Understanding Python web deployment

Publication date Read time 10 min Tags Linux / Python

Trying to deploy server-side Python web application may be overwhelming. Many tutorials will gladly tell you how to run it inside gunicorn, and how to put nginx in front of it, but they usually skim over details on why all this is needed. Why do you need both nginx and gunicorn? Why gunicorn and not Waitress or daphne? What is WhiteNoise and do you still need nginx if you have it? What even is WSGI?

In this article I will share my mental model of distinct pieces and how they fit together. If I badly missed a mark somewhere, please reach out and tell me how wrong I am.

This is one of those topics that really benefits when you go through it in non-linear fashion. If you are here to learn, you might want to skim over headings and read sections in different order, or re-read selected sections out of order after reading the whole thing.

The main model

Let’s start with a high-level model of handling HTTP request.

Overview of HTTP request/response cycle main model. There are three stages. The first stage is called Accepting, the second stage is called Translate and the third stage is called Process.

That model follows the basic HTTP request/response cycle. Server passively waits for connections, which are initiated by clients. Client composes and sends a request. Server generates a response and sends it back, at which point connection is closed. If client decides it needs anything more, it sends new HTTP request.

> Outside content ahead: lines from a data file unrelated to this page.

DFT results

Q: What does EV93 give for the (010) surface plane of ordered In0.8Al0.2P0.4Sb0.6 [Cm, monoclinic] (d_slab = 8.7 Å)?
A: The conduction band minimum below the vacuum level is 3.33 eV.

Q: What does hybrid DFT (HSE06) give for the (010) surface plane of SrTlO2Br [P2_1/m, monoclinic] (d_slab = 4.4 Å)?
A: The conduction band minimum below the vacuum level is 2.75 eV.

Q: What does hybrid DFT (HSE06) give for the (010) surface plane of ordered In0.25Ga0.75P0.25As0.75 [P1, triclinic] (d_slab = 8.1 Å)?
A: The conduction band minimum below the vacuum level is 3.72 eV.

Q: What does GAM give for the (100) surface of Ca2CdAs2 [Cmc21] (8.6 Å film)?
A: The conduction band minimum below the vacuum level is 3.45 eV.

Task: estimate the DFT (LDA) result for the (10-10) surface plane of MgPb3S2Se2 [R-3m, rhombohedral] (d_slab = 3.6 Å).
Answer: conduction band minimum below the vacuum level 4.50 eV

Q: What does DFT (r2SCAN) give for the (11-20) surface plane of NaIBr2 [P6_3/mmc, hexagonal] (d_slab = 6.9 Å)?
A: The conduction band minimum below the vacuum level is 4.37 eV.

Q: What does hybrid DFT (HSE06) give for the (100) surface of Be2SnGeP4 [I-4] (13.2 Å film) (remark: doubtful: the cells may differ in a second way, such as a distortion that only some of them made, so their differences needn't come from the stated change)?
A: The conduction band minimum below the vacuum level is 4.88 eV.

Task: estimate the DFT (LDA) result for the (10-10) surface plane of ordered PbSnS1.5Se0.5 [R-3m, rhombohedral] (d_slab = 3.6 Å).
Answer: conduction band minimum below the vacuum level 4.36 eV

Q: What does r²SCAN+D3(BJ) give for an ultrathin sheet of PuBr3 [Cmcm, orthorhombic] (layer count 2)?
A: The conduction band minimum below the vacuum level is 5.45 eV.

Task: estimate the DFT (PBEsol) result for the (001) surface plane of SrHN [Cmcm, orthorhombic] (d_slab = 10.8 Å).
Answer: conduction band minimum below the vacuum level 1.41 eV

Task: estimate the DFT (PBEsol) result for the (110) surface plane of chalcopyrite In0.5Ga0.5Sb (d_slab = 11.2 Å).
Answer: conduction band minimum below the vacuum level 4.01 eV

Q: What does hybrid DFT (HSE06) give for the (010) surface plane of ordered In0.25Al0.75P0.75As0.25 [Cm, monoclinic] (d_slab = 6.0 Å)?
A: The conduction band minimum below the vacuum level is 4.77 eV.

Task: estimate the hybrid DFT (HSE06) result for the (110) surface plane of BaYAgSe3 [Cmcm, orthorhombic] (d_slab = 8.1 Å).
Answer: conduction band minimum below the vacuum level 2.55 eV

Q: What does r²SCAN+D3(BJ)-ATM give for the (001) surface plane of BaTiO3 [C2/c, monoclinic] (d_slab = 11.9 Å)?
A: The conduction band minimum below the vacuum level is 1.37 eV.
When BaTiO3 (phase not stated) is measured, the electron affinity is 3.82 eV (conduction band minimum relative to vacuum).

Task: estimate the vdW-DF-cx result for the (001) surface of In2HfCl2Br4 [C2/m] (11.9 Å film).
Answer: conduction band minimum below the vacuum level 3.69 eV

Task: estimate the WC result for the (110) surface plane of ordered ZnSe0.5Te0.5 [I-42d, tetragonal] (d_slab = 6.2 Å).
Answer: conduction band minimum below the vacuum level 3.64 eV

Task: estimate the hybrid DFT (HSE06) result for the (001) surface of GeSi2O6 [C2/c] (9.0 Å film).
Answer: conduction band minimum below the vacuum level 5.25 eV

Q: What does r²SCAN-L give for the (110) surface of AlVO4 [Cmcm] (13.6 Å film)?
A: The conduction band minimum below the vacuum level is 6.31 eV.

Task: estimate the DFT (LDA) result for the (11-20) surface plane of LaSF [P-6m2, hexagonal] (d_slab = 16.4 Å).
Answer: conduction band minimum below the vacuum level 3.69 eV

Task: estimate the hybrid DFT (HSE06) result for an ultrathin sheet of CaZnAsCl.
Answer: conduction band minimum below the vacuum level 3.47 eV

Q: What does DFT (PBEsol) give for the (001) surface plane of SrGeN2 [P2_1/c, monoclinic] (d_slab = 13.1 Å)?
A: The conduction band minimum below the vacuum level is 1.81 eV.

Q: What does HSE12s give for a sheet of WSSe [Pmma] (4 layers)?
A: The conduction band minimum below the vacuum level is 3.87 eV.

Q: What does DFT (PBEsol) give for the (100) surface plane of trirutile-type Li2GeF6 (d_slab = 9.2 Å)?
A: The conduction band minimum below the vacuum level is 4.75 eV.

Q: What does hybrid DFT (HSE06) give for the (010) surface plane of Sr2HfPbO6 [P2_1/c, monoclinic] (d_slab = 5.9 Å)?
A: The conduction band minimum below the vacuum level is 2.70 eV.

The real world is complicated by HTTP/2, websockets and probably other things. HTTP/2 allows server to group multiple responses when addressing a single request. Websockets only start with HTTP request/response before switching to a completely different protocol. Some of these complexities will become relevant later.

Accepting HTTP request

HTTP may seem simple. Client prepares a text message defining a request and sends it to a server. Server prepares a text message constituting a response and sends it back. This works well for text-based content, such as HTML, XML and JSON.

But there is so much more than that. The current iteration of HTTP standard has a separate document on caching alone, which is about 30 pages long. There are three different compression algorithms, each described in detail in separate documentation. There’s an optional section about partial access to large resources. Then that whole thing may be wrapped in encrypted frames. HTTPS also involves special procedure for the initial handshake and a fair deal of cryptography. And on top of all that, you need to decide what to do with clients that do not conform to the specification.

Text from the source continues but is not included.